Present the lines below again, exactly as they stand.

• The data:
------------------------------------------------
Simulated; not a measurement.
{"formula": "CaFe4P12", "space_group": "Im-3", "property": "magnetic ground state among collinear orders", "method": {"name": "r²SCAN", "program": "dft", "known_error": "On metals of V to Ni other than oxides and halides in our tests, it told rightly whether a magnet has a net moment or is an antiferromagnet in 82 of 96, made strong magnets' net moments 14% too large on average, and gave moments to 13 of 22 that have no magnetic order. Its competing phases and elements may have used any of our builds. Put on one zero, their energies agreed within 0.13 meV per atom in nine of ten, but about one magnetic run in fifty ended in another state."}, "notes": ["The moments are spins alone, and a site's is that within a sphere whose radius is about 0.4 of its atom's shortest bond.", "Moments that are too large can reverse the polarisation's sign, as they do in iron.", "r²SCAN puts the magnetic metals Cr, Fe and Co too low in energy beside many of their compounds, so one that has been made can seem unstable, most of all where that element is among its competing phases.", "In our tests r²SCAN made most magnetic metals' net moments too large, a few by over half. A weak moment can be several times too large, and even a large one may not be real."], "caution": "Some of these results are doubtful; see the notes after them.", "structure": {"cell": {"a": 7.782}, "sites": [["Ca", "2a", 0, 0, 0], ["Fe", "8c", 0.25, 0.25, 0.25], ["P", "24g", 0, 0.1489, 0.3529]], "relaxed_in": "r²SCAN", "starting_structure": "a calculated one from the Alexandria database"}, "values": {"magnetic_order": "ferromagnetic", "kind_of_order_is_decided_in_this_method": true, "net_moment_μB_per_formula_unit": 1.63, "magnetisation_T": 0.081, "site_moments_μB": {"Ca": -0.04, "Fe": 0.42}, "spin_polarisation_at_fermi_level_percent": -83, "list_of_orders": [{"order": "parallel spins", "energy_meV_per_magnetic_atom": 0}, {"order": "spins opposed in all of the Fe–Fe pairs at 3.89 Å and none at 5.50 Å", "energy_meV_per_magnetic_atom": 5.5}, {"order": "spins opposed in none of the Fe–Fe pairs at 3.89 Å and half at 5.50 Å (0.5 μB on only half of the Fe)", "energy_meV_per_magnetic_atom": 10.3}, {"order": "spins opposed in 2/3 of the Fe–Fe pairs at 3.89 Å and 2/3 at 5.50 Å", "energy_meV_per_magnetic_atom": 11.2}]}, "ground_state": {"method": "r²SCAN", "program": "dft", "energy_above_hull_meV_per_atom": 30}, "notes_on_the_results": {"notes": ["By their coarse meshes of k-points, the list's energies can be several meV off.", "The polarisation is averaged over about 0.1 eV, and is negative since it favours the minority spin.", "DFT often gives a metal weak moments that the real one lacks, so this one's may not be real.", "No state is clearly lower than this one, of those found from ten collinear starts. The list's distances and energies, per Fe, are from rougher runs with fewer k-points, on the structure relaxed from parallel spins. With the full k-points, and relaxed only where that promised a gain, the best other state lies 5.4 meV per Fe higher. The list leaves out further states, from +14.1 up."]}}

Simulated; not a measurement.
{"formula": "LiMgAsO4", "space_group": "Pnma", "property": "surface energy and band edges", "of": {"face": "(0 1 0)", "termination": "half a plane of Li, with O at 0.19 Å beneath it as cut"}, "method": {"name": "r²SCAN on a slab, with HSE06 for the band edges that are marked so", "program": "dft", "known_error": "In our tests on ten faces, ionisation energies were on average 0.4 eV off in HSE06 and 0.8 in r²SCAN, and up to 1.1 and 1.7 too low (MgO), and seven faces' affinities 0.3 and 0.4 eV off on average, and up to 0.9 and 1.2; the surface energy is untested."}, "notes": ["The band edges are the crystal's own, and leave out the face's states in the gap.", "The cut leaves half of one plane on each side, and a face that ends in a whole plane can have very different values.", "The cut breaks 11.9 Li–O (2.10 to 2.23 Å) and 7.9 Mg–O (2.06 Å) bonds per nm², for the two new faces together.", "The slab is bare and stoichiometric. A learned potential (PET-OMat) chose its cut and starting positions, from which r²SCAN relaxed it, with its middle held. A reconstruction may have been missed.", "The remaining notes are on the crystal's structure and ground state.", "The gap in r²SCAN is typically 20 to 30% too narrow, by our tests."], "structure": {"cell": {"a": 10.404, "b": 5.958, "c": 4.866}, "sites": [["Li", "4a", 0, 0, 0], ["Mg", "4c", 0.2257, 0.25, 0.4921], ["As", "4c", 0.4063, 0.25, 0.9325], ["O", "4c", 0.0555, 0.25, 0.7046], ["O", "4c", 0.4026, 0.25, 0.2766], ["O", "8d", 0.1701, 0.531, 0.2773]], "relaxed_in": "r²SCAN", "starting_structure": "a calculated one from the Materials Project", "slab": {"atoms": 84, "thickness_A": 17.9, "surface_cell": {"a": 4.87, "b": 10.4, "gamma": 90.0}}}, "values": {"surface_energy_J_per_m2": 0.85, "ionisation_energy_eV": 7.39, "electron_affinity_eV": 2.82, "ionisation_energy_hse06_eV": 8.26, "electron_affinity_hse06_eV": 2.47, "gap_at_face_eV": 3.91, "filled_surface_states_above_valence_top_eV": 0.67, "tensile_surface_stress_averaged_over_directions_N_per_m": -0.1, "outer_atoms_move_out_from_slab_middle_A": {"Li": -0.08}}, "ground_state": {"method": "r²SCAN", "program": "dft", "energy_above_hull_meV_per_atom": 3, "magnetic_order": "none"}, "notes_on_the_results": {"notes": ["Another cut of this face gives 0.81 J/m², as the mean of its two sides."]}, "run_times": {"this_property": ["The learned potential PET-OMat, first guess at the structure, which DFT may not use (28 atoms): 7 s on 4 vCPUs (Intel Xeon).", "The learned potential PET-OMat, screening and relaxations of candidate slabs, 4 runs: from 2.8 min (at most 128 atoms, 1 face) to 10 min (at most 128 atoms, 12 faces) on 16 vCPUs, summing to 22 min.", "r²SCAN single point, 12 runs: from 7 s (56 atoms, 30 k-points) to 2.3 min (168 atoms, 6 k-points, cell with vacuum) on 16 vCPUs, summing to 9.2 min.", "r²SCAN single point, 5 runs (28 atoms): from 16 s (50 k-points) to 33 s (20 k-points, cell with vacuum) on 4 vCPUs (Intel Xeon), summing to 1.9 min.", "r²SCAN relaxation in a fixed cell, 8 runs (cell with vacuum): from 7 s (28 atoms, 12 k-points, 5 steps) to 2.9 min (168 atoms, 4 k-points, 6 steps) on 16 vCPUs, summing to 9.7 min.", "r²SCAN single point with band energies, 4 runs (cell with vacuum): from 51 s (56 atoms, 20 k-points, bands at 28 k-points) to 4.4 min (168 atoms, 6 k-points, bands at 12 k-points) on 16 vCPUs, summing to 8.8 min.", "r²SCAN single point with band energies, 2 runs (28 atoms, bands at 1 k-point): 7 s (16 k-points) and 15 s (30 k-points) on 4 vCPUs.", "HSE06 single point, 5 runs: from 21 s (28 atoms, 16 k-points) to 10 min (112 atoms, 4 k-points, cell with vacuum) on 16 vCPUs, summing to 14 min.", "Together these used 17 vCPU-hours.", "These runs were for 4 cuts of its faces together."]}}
------------------------------------------------
• Reply:
Simulated; not a measurement.
{"formula": "CaFe4P12", "space_group": "Im-3", "property": "magnetic ground state among collinear orders", "method": {"name": "r²SCAN", "program": "dft", "known_error": "On metals of V to Ni other than oxides and halides in our tests, it told rightly whether a magnet has a net moment or is an antiferromagnet in 82 of 96, made strong magnets' net moments 14% too large on average, and gave moments to 13 of 22 that have no magnetic order. Its competing phases and elements may have used any of our builds. Put on one zero, their energies agreed within 0.13 meV per atom in nine of ten, but about one magnetic run in fifty ended in another state."}, "notes": ["The moments are spins alone, and a site's is that within a sphere whose radius is about 0.4 of its atom's shortest bond.", "Moments that are too large can reverse the polarisation's sign, as they do in iron.", "r²SCAN puts the magnetic metals Cr, Fe and Co too low in energy beside many of their compounds, so one that has been made can seem unstable, most of all where that element is among its competing phases.", "In our tests r²SCAN made most magnetic metals' net moments too large, a few by over half. A weak moment can be several times too large, and even a large one may not be real."], "caution": "Some of these results are doubtful; see the notes after them.", "structure": {"cell": {"a": 7.782}, "sites": [["Ca", "2a", 0, 0, 0], ["Fe", "8c", 0.25, 0.25, 0.25], ["P", "24g", 0, 0.1489, 0.3529]], "relaxed_in": "r²SCAN", "starting_structure": "a calculated one from the Alexandria database"}, "values": {"magnetic_order": "ferromagnetic", "kind_of_order_is_decided_in_this_method": true, "net_moment_μB_per_formula_unit": 1.63, "magnetisation_T": 0.081, "site_moments_μB": {"Ca": -0.04, "Fe": 0.42}, "spin_polarisation_at_fermi_level_percent": -83, "list_of_orders": [{"order": "parallel spins", "energy_meV_per_magnetic_atom": 0}, {"order": "spins opposed in all of the Fe–Fe pairs at 3.89 Å and none at 5.50 Å", "energy_meV_per_magnetic_atom": 5.5}, {"order": "spins opposed in none of the Fe–Fe pairs at 3.89 Å and half at 5.50 Å (0.5 μB on only half of the Fe)", "energy_meV_per_magnetic_atom": 10.3}, {"order": "spins opposed in 2/3 of the Fe–Fe pairs at 3.89 Å and 2/3 at 5.50 Å", "energy_meV_per_magnetic_atom": 11.2}]}, "ground_state": {"method": "r²SCAN", "program": "dft", "energy_above_hull_meV_per_atom": 30}, "notes_on_the_results": {"notes": ["By their coarse meshes of k-points, the list's energies can be several meV off.", "The polarisation is averaged over about 0.1 eV, and is negative since it favours the minority spin.", "DFT often gives a metal weak moments that the real one lacks, so this one's may not be real.", "No state is clearly lower than this one, of those found from ten collinear starts. The list's distances and energies, per Fe, are from rougher runs with fewer k-points, on the structure relaxed from parallel spins. With the full k-points, and relaxed only where that promised a gain, the best other state lies 5.4 meV per Fe higher. The list leaves out further states, from +14.1 up."]}}

Simulated; not a measurement.
{"formula": "LiMgAsO4", "space_group": "Pnma", "property": "surface energy and band edges", "of": {"face": "(0 1 0)", "termination": "half a plane of Li, with O at 0.19 Å beneath it as cut"}, "method": {"name": "r²SCAN on a slab, with HSE06 for the band edges that are marked so", "program": "dft", "known_error": "In our tests on ten faces, ionisation energies were on average 0.4 eV off in HSE06 and 0.8 in r²SCAN, and up to 1.1 and 1.7 too low (MgO), and seven faces' affinities 0.3 and 0.4 eV off on average, and up to 0.9 and 1.2; the surface energy is untested."}, "notes": ["The band edges are the crystal's own, and leave out the face's states in the gap.", "The cut leaves half of one plane on each side, and a face that ends in a whole plane can have very different values.", "The cut breaks 11.9 Li–O (2.10 to 2.23 Å) and 7.9 Mg–O (2.06 Å) bonds per nm², for the two new faces together.", "The slab is bare and stoichiometric. A learned potential (PET-OMat) chose its cut and starting positions, from which r²SCAN relaxed it, with its middle held. A reconstruction may have been missed.", "The remaining notes are on the crystal's structure and ground state.", "The gap in r²SCAN is typically 20 to 30% too narrow, by our tests."], "structure": {"cell": {"a": 10.404, "b": 5.958, "c": 4.866}, "sites": [["Li", "4a", 0, 0, 0], ["Mg", "4c", 0.2257, 0.25, 0.4921], ["As", "4c", 0.4063, 0.25, 0.9325], ["O", "4c", 0.0555, 0.25, 0.7046], ["O", "4c", 0.4026, 0.25, 0.2766], ["O", "8d", 0.1701, 0.531, 0.2773]], "relaxed_in": "r²SCAN", "starting_structure": "a calculated one from the Materials Project", "slab": {"atoms": 84, "thickness_A": 17.9, "surface_cell": {"a": 4.87, "b": 10.4, "gamma": 90.0}}}, "values": {"surface_energy_J_per_m2": 0.85, "ionisation_energy_eV": 7.39, "electron_affinity_eV": 2.82, "ionisation_energy_hse06_eV": 8.26, "electron_affinity_hse06_eV": 2.47, "gap_at_face_eV": 3.91, "filled_surface_states_above_valence_top_eV": 0.67, "tensile_surface_stress_averaged_over_directions_N_per_m": -0.1, "outer_atoms_move_out_from_slab_middle_A": {"Li": -0.08}}, "ground_state": {"method": "r²SCAN", "program": "dft", "energy_above_hull_meV_per_atom": 3, "magnetic_order": "none"}, "notes_on_the_results": {"notes": ["Another cut of this face gives 0.81 J/m², as the mean of its two sides."]}, "run_times": {"this_property": ["The learned potential PET-OMat, first guess at the structure, which DFT may not use (28 atoms): 7 s on 4 vCPUs (Intel Xeon).", "The learned potential PET-OMat, screening and relaxations of candidate slabs, 4 runs: from 2.8 min (at most 128 atoms, 1 face) to 10 min (at most 128 atoms, 12 faces) on 16 vCPUs, summing to 22 min.", "r²SCAN single point, 12 runs: from 7 s (56 atoms, 30 k-points) to 2.3 min (168 atoms, 6 k-points, cell with vacuum) on 16 vCPUs, summing to 9.2 min.", "r²SCAN single point, 5 runs (28 atoms): from 16 s (50 k-points) to 33 s (20 k-points, cell with vacuum) on 4 vCPUs (Intel Xeon), summing to 1.9 min.", "r²SCAN relaxation in a fixed cell, 8 runs (cell with vacuum): from 7 s (28 atoms, 12 k-points, 5 steps) to 2.9 min (168 atoms, 4 k-points, 6 steps) on 16 vCPUs, summing to 9.7 min.", "r²SCAN single point with band energies, 4 runs (cell with vacuum): from 51 s (56 atoms, 20 k-points, bands at 28 k-points) to 4.4 min (168 atoms, 6 k-points, bands at 12 k-points) on 16 vCPUs, summing to 8.8 min.", "r²SCAN single point with band energies, 2 runs (28 atoms, bands at 1 k-point): 7 s (16 k-points) and 15 s (30 k-points) on 4 vCPUs.", "HSE06 single point, 5 runs: from 21 s (28 atoms, 16 k-points) to 10 min (112 atoms, 4 k-points, cell with vacuum) on 16 vCPUs, summing to 14 min.", "Together these used 17 vCPU-hours.", "These runs were for 4 cuts of its faces together."]}}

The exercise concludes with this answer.